WHAT YOU WILL DO: Set down exactly the lines below between the line holding "at the symmetric" and the line holding "Ba2InO3Br in P4/nmm, No. 129", inclusive; no other line belongs in the answer.
[[ DATASET RECORDS open ]]
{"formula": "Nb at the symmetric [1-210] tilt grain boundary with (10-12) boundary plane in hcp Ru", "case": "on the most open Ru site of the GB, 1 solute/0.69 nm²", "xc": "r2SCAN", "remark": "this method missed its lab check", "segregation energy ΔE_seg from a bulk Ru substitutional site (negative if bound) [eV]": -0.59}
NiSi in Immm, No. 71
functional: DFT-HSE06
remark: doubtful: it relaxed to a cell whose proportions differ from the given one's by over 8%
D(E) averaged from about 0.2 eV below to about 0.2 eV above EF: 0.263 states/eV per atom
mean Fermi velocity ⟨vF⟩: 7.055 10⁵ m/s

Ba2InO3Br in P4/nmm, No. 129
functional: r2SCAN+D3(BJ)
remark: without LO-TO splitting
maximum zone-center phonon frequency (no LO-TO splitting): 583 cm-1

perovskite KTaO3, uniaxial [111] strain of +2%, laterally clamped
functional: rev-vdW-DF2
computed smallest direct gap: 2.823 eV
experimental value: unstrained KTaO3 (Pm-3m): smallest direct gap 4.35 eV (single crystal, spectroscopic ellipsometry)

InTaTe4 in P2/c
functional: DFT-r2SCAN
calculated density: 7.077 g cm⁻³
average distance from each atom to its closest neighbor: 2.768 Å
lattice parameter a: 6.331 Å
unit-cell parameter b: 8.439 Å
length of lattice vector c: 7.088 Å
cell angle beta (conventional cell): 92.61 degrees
[[ DATASET RECORDS closed ]]
[[ DATASET RECORDS open ]]
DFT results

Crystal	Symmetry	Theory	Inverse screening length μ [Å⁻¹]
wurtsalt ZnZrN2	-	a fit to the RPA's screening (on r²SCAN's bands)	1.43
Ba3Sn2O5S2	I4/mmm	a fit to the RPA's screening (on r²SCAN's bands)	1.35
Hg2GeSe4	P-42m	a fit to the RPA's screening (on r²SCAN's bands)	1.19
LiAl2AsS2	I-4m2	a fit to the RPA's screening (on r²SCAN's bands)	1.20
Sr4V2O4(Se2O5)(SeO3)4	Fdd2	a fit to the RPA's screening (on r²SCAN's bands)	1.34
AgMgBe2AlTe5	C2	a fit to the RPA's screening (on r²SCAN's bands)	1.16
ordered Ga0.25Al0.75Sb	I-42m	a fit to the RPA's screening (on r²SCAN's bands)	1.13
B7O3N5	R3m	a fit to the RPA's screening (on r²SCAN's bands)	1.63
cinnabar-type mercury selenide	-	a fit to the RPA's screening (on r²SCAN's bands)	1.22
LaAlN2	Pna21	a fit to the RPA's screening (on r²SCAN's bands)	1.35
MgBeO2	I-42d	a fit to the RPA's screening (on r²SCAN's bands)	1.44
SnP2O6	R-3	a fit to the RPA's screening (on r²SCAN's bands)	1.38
[[ DATASET RECORDS closed ]]
ANSWER SPACE:
{"formula": "Nb at the symmetric [1-210] tilt grain boundary with (10-12) boundary plane in hcp Ru", "case": "on the most open Ru site of the GB, 1 solute/0.69 nm²", "xc": "r2SCAN", "remark": "this method missed its lab check", "segregation energy ΔE_seg from a bulk Ru substitutional site (negative if bound) [eV]": -0.59}
NiSi in Immm, No. 71
functional: DFT-HSE06
remark: doubtful: it relaxed to a cell whose proportions differ from the given one's by over 8%
D(E) averaged from about 0.2 eV below to about 0.2 eV above EF: 0.263 states/eV per atom
mean Fermi velocity ⟨vF⟩: 7.055 10⁵ m/s

Ba2InO3Br in P4/nmm, No. 129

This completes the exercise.